For decades, GM's biggest measure of its own success was sales volume. That led past management teams to some dubious decisions, like dumping cars onto rental-car fleets at deeply discounted prices. Under Barra, GM measures its results using positively Buffettesque metrics like "return on invested capital." If a product or a business line isn't generating a good return, Barra won't hesitate to shut it down and put that capital to work elsewhere, without any worry about its effect on GM's place in the global sales race. She has done exactly that more than once -- perhaps most notably, in withdrawing GM from the troubled Russian market.
While other old-line automakers are scrambling to respond to the threat of disruption from high-tech upstarts. Barra and her second-in-command, GM president (and Morgan Stanley veteran) Dan Ammann, have been taking bold action. GM's $500 million investment in Lyft and its surprisingly competitive new electric Chevrolet Bolt EV are just the most visible recent signs of yet another major shift in the thinking at America's largest automaker.

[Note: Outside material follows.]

"is_an_ordered_model_of_an_alloy": false, "strains_along_the_cell_vectors_in_the_plane_percent": [0.0, 0.0], "principal_strains_in_the_plane_percent": [0.0, 0.0], "strain_along_the_growth_percent": -0.2, "mean_bonds_A": {"In–O": 2.182}, "mean_B_O_B_angles_degrees": {"in the plane": 140.2, "across the plane": 137.7}, "electronic_permittivity_r2scan": 5.78, "share_of_exact_exchange": 0.173, "orbitals_of_the_edges_r2scan": {"valence": {"O 2p": 0.772, "In 4d": 0.006, "Bi 6s": 0.2, "Bi 6p": 0.021}, "conduction": {"O 2s": 0.158, "O 2p": 0.066, "In 5s": 0.282, "In 5p": 0.054, "Bi 6s": 0.019, "Bi 6p": 0.42}}, "gap_eV": {"r²SCAN": 3.014, "HSE06": 3.686, "dielectric-dependent hybrid": 3.809, "that hybrid with spin–orbit coupling": 3.432}, "structure_before_relaxing_A": {"symbols": ["O", "O", "O", "O", "O", "O", "O", "O", "O", "O", "O", "O", "In", "In", "In", "In", "Bi", "Bi", "Bi", "Bi"], "cell": [[5.792, 0.0, 0.0], [0.0, 5.792, 0.0], [0.0, 0.0, 8.191]], "positions": [[1.3032, 1.5928, -0.204778], [4.1992, 1.3032, 0.204778], [1.5928, 4.4888, -0.204778], [4.4888, 4.1992, 0.204778], [0.289596, 0.0, 2.04775], [2.606404, 2.896, 2.04775], [1.3032, 1.5928, 4.300278], [4.1992, 1.3032, 3.890722], [1.5928, 4.4888, 4.300278], [4.4888, 4.1992, 3.890722], [-0.289596, 0.0, 6.14325], [3.185596, 2.896, 6.14325], [0.0, 0.0, 0.0], [2.896, 2.896, 0.0], [0.0, 0.0, 4.0955], [2.896, 2.896, 4.0955], [2.896, 0.0, 2.04775], [0.0, 2.896, 2.04775], [2.896, 0.0, 6.14325], [0.0, 2.896, 6.14325]]}, "structure_after_relaxing_A": {"symbols": ["O", "O", "O", "O", "O", "O", "O", "O", "O", "O", "O", "O", "In", "In", "In", "In", "Bi", "Bi", "Bi", "Bi"], "cell": [[5.792, 0.0, 0.0], [0.0, 5.792, 0.0], [0.0, 0.0, 8.174928]], "positions": [[1.026918, 1.819899, 7.691001], [3.922918, 1.076101, 0.483927], [1.869082, 4.715899, 7.691001], [4.765082, 3.972101, 0.483927], [0.757773, 0.227139, 2.043732], [2.138227, 3.123139, 2.043732], [1.026918, 1.819899, 4.571391], [3.922918, 1.076101, 3.603537], [1.869082, 4.715899, 4.571391], [4.765082, 3.972101, 3.603537], [5.034227, -0.227139, 6.131196], [3.653773, 2.668861, 6.131196], [-0.0, 0.0, -0.0], [2.896, 2.896, -0.0], [0.0, 0.0, 4.087464], [2.896, 2.896, 4.087464], [2.942286, -0.217598, 2.043732], [-0.046286, 2.678402, 2.043732], [2.849714, 0.217598, 6.131196], [0.046286, 3.113598, 6.131196]]}}, {"material": "La₀.₅Bi₀.₅ScO₃", "is_an_ordered_model_of_an_alloy": true, "strains_along_the_cell_vectors_in_the_plane_percent": [1.35, 1.35], "principal_strains_in_the_plane_percent": [1.35, 1.35], "strain_along_the_growth_percent": -0.92, "mean_bonds_A": {"Sc–O": 2.127}, "mean_B_O_B_angles_degrees": {"in the plane": 146.4, "across the plane": 144.6}, "electronic_permittivity_r2scan": 5.32, "share_of_exact_exchange": 0.188, "orbitals_of_the_edges_r2scan": {"valence": {"O 2p": 0.811, "La 5d": 0.007, "La 4f": 0.01, "Bi 6s": 0.15, "Bi 6p": 0.014}, "conduction": {"O 2s": 0.053, "O 2p": 0.16, "Sc 3d": 0.214, "La 5d": 0.02, "La 4f": 0.03, "Bi 6p": 0.509}}, "gap_eV": {"r²SCAN": 3.498, "HSE06": 4.236, "dielectric-dependent hybrid": 4.489, "that hybrid with spin–orbit coupling": 3.854}, "structure_before_relaxing_A": {"symbols": ["O", "O", "O", "O", "O", "O", "O", "O", "O", "O", "O", "O", "Sc", "Sc", "Sc", "Sc", "La", "Bi", "La", "Bi"], "cell": [[5.792, 0.0, 0.0], [0.0, 5.792, 0.0], [0.0, 0.0, 8.017361]], "positions": [[1.3032, 1.5928, -0.20044], [4.1992, 1.3032, 0.20044], [1.5928, 4.4888, -0.20044], [4.4888, 4.1992, 0.20044], [0.289592, 0.0, 2.00434], [2.606408, 2.896, 2.00434], [1.3032, 1.5928, 4.20912], [4.1992, 1.3032, 3.808241], [1.5928, 4.4888, 4.20912], [4.4888, 4.1992, 3.808241], [-0.289592, 0.0, 6.013021], [3.185592, 2.896, 6.013021], [0.0, 0.0, 0.0], [2.896, 2.896, 0.0], [0.0, 0.0, 4.008681], [2.896, 2.896, 4.008681], [2.896, 0.0, 2.00434], [0.0, 2.896, 2.00434], [2.896, 0.0, 6.013021], [0.0, 2.896, 6.013021]]}, "structure_after_relaxing_A": {"symbols": ["O", "O", "O", "O", "O", "O", "O", "O", "O", "O", "O", "O", "Sc", "Sc", "Sc", "Sc", "La", "Bi", "La", "Bi"], "cell": [[5.792, 0.0, 0.0], [0.0, 5.792, 0.0], [0.0, 0.0, 8.007445]], "positions": [[1.149884, 1.753476, 7.51526], [4.005106, 1.123152, 0.349516], [1.786894, 4.668848, 7.657929], [4.642116, 4.038524, 0.492185], [0.564502, 0.201799, 2.001861], [2.237668, 3.0635, 2.001861], [1.149884, 1.753476, 4.495907], [4.005106, 1.123152, 3.654206], [1.786894, 4.668848, 4.353238], [4.642116, 4.038524, 3.511538], [5.227498, -0.201799, 6.005584], [3.554332, 2.7285, 6.005584], [0.0, -0.0, 0.0], [2.896, 2.896, 0.0], [0.0, -0.0, 4.003722], [2.896, 2.896, 4.003722], [2.912809, -0.239041, 2.001861], [-0.063815, 2.71744, 2.001861], [2.879191, 0.239041, 6.005584], [0.063815, 3.07456, 6.005584]]}}], "superlattice": {"thicknesses_A": {"BiInO₃": 22.5, "La₀.₅Bi₀.₅ScO₃": 26.0}, "atoms_held": [1, 3, 6, 8, 11, 14, 17, 20, 23, 26, 29, 31, 34, 36, 39, 42, 45, 48, 51, 53, 56, 59, 63, 66, 70, 73, 76, 79, 82, 85, 89, 92, 95, 98, 102, 105, 108, 111, 115, 118], "structure_before_relaxing_A": {"symbols": ["O", "O", "O", "O", "O", "O", "O", "O", "O", "O", "O", "O", "O", "O", "O", "O", "O", "O", "O", "O", "O", "O", "O", "O", "O", "O", "O", "O", "O", "O", "O", "O", "O", "In", "In", "In", "In", "In", "In", "In", "In", "In", "In", "In", "Bi", "Bi", "Bi", "Bi", "Bi", "Bi", "Bi", "Bi", "Bi", "Bi", "Bi", "O", "O", "O", "O", "O", "O", "O", "O", "O", "O", "O", "O", "O", "O", "O", "O", "O", "O", "O", "O", "O", "O", "O", "O", "O", "O", "O", "O", "O", "O", "O", "O", "O", "O", "O", "O", "O", "O", "O", "Sc", "Sc", "Sc", "Sc", "Sc", "Sc", "Sc", "Sc", "Sc", "Sc", "Sc", "Sc", "Sc", "La", "La", "La", "Bi", "Bi", "Bi", "La", "La", "La", "La", "Bi", "Bi", "Bi"], "cell": [[5.792, 0.0, 0.0], [0.0, 5.792, 0.0], [0.0, 0.0, 48.505248]], "positions": [[1.026918, 1.819899, 48.021321], [1.026918, 1.819899, 7.691001], [1.026918, 1.819899, 15.865929], [3.922918, 1.076101, 8.658855], [3.922918, 1.076101, 16.833783], [1.869082, 4.715899, 48.021321], [1.869082, 4.715899, 7.691001], [1.869082, 4.715899, 15.865929], [4.765082, 3.972101, 8.658855], [4.765082, 3.972101, 16.833783], [0.757773, 0.227139, 2.043732], [0.757773, 0.227139, 10.21866], [0.757773, 0.227139, 18.393588], [2.138227, 3.123139, 2.043732], [2.138227, 3.123139, 10.21866], [2.138227, 3.123139, 18.393588], [1.026918, 1.819899, 4.571391], [1.026918, 1.819899, 12.746319], [1.026918, 1.819899, 20.921247], [3.922918, 1.076101, 3.603537], [3.922918, 1.076101, 11.778465], [3.922918, 1.076101, 19.953393], [1.869082, 4.715899, 4.571391], [1.869082, 4.715899, 12.746319], [1.869082, 4.715899, 20.921247], [4.765082, 3.972101, 3.603537], [4.765082, 3.972101, 11.778465], [4.765082, 3.972101, 19.953393], [5.034227, 5.564861, 6.131196], [5.034227, 5.564861, 14.306124], [3.653773, 2.668861, 6.131196], [3.653773, 2.668861, 14.306124], [3.653773, 2.668861, 22.481052], [0.0, -0.0, -0.0], [0.0, -0.0, 8.174928], [0.0, -0.0, 16.349856], [2.896, 2.896, 8.174928], [2.896, 2.896, 16.349856], [0.0, -0.0, 4.087464], [0.0, -0.0, 12.262392], [0.0, -0.0, 20.43732], [2.896, 2.896, 4.087464], [2.896, 2.896, 12.262392], [2.896, 2.896, 20.43732], [2.942286, 5.574402, 2.043732], [2.942286, 5.574402, 10.21866], [2.942286, 5.574402, 18.393588], [5.745714, 2.678402, 2.043732], [5.745714, 2.678402, 10.21866], [5.745714, 2.678402, 18.393588], [2.849714, 0.217598, 6.131196], [2.849714, 0.217598, 14.306124], [0.046286, 3.113598, 6.131196], [0.046286, 3.113598, 14.306124], [0.046286, 3.113598, 22.481052], [1.149884, 1.753476, 23.990728], [1.149884, 1.753476, 31.998173], [1.149884, 1.753476, 40.005618], [4.005106, 1.123152, 24.832429], [4.005106, 1.123152, 32.839874], [4.005106, 1.123152, 40.847319], [4.005106, 1.123152, 0.349516], [1.786894, 4.668848, 24.133397], [1.786894, 4.668848, 32.140842], [1.786894, 4.668848, 40.148287], [4.642116, 4.038524, 24.975098], [4.642116, 4.038524, 32.982543], [4.642116, 4.038524, 40.989988], [4.642116, 4.038524, 0.492185], [0.564502, 0.201799, 26.484774], [0.564502, 0.201799, 34.492219], [0.564502, 0.201799, 42.499664], [2.237668, 3.0635, 26.484774], [2.237668, 3.0635, 34.492219], [2.237668, 3.0635, 42.499664], [1.149884, 1.753476, 28.97882], [1.149884, 1.753476, 36.986265], [1.149884, 1.753476, 44.99371], [4.005106, 1.123152, 28.137119], [4.005106, 1.123152, 36.144564], [4.005106, 1.123152, 44.152009], [1.786894, 4.668848, 28.836151], [1.786894, 4.668848, 36.843596], [1.786894, 4.668848, 44.851041], [4.642116, 4.038524, 27.994451], [4.642116, 4.038524, 36.001896], [4.642116, 4.038524, 44.009341], [5.227498, 5.590201, 22.481052], [5.227498, 5.590201, 30.488497], [5.227498, 5.590201, 38.495942], [5.227498, 5.590201, 46.503387], [3.554332, 2.7285, 30.488497], [3.554332, 2.7285, 38.495942], [3.554332, 2.7285, 46.503387], [0.0, 0.0, 24.482913], [0.0, 0.0, 32.490358], [0.0, 0.0, 40.497803], [2.896, 2.896, 24.482913], [2.896, 2.896, 32.490358], [2.896, 2.896, 40.497803], [2.896, 2.896, 0.0], [0.0, 0.0, 28.486635], [0.0, 0.0, 36.49408], [0.0, 0.0, 44.501525], [2.896, 2.896, 28.486635], [2.896, 2.896, 36.49408], [2.896, 2.896, 44.501525], [2.912809, 5.552959, 26.484774], [2.912809, 5.552959, 34.492219], [2.912809, 5.552959, 42.499664], [5.728185, 2.71744, 26.484774], [5.728185, 2.71744, 34.492219], [5.728185, 2.71744, 42.499664], [2.879191, 0.239041, 22.481052], [2.879191, 0.239041, 30.488497], [2.879191, 0.239041, 38.495942], [2.879191, 0.239041, 46.503387], [0.063815, 3.07456, 30.488497], [0.063815, 3.07456, 38.495942], [0.063815, 3.07456, 46.503387]]}, "structure_after_relaxing_A": {"symbols": ["O", "O", "O", "O", "O", "O", "O", "O", "O", "O", "O", "O", "O", "O", "O", "O", "O", "O", "O", "O", "O", "O", "O", "O", "O", "O", "O", "O", "O", "O", "O", "O", "O", "In", "In", "In", "In", "In", "In", "In", "In", "In", "In", "In", "Bi", "Bi", "Bi", "Bi", "Bi", "Bi", "Bi", "Bi", "Bi", "Bi", "Bi", "O", "O", "O", "O", "O", "O", "O", "O", "O", "O", "O", "O", "O", "O", "O", "O", "O", "O", "O", "O", "O", "O", "O", "O", "O", "O", "O", "O", "O", "O", "O", "O", "O", "O", "O", "O", "O", "O", "O", "Sc", "Sc", "Sc", "Sc", "Sc", "Sc", "Sc", "Sc", "Sc", "Sc", "Sc", "Sc", "Sc", "La", "La", "La", "Bi", "Bi", "Bi", "La", "La", "La", "La", "Bi", "Bi", "Bi"], "cell": [[5.792, 0.0, 0.0], [0.0, 5.792, 0.0], [0.0, 0.0, 48.505248]], "positions": [[1.133103, 1.778999, 48.016349], [1.026918, 1.819899, 7.691001], [1.027985, 1.816825, 15.861871], [3.922918, 1.076101, 8.658855], [3.931816, 1.079182, 16.853755], [1.807468, 4.624069, 48.103286], [1.869082, 4.715899, 7.691001], [1.872284, 4.716235, 15.862468], [4.765082, 3.972101, 8.658855], [4.781853, 3.959261, 16.818895], [0.746155, 0.235846, 2.054135], [0.757773, 0.227139,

Simply put, in the last few years, GM has turned into an extremely well-managed and disciplined leader in a very tough business. That's clearly what Buffett, who loves well-managed but understandable basic businesses, sees in GM. But what about the rest of us?
On one hand, automakers are cyclical businesses, meaning their profits and share prices tend to rise and fall with economic cycles. GM has a massive global presence, but it still earns the bulk of its profits here in the United States -- and there are good reasons to think new-vehicle sales in the U.S. are close to peaking.
But on the other hand, GM has a very strong balance sheet that will allow it to ride out a downturn without worry, it pays a solid dividend (with a yield close to 5% as I write this), and it has a sharp and future-oriented management team that is focused on delivering good returns to shareholders. Buffett thinks that adds up to a winning long-term investment, and I agree.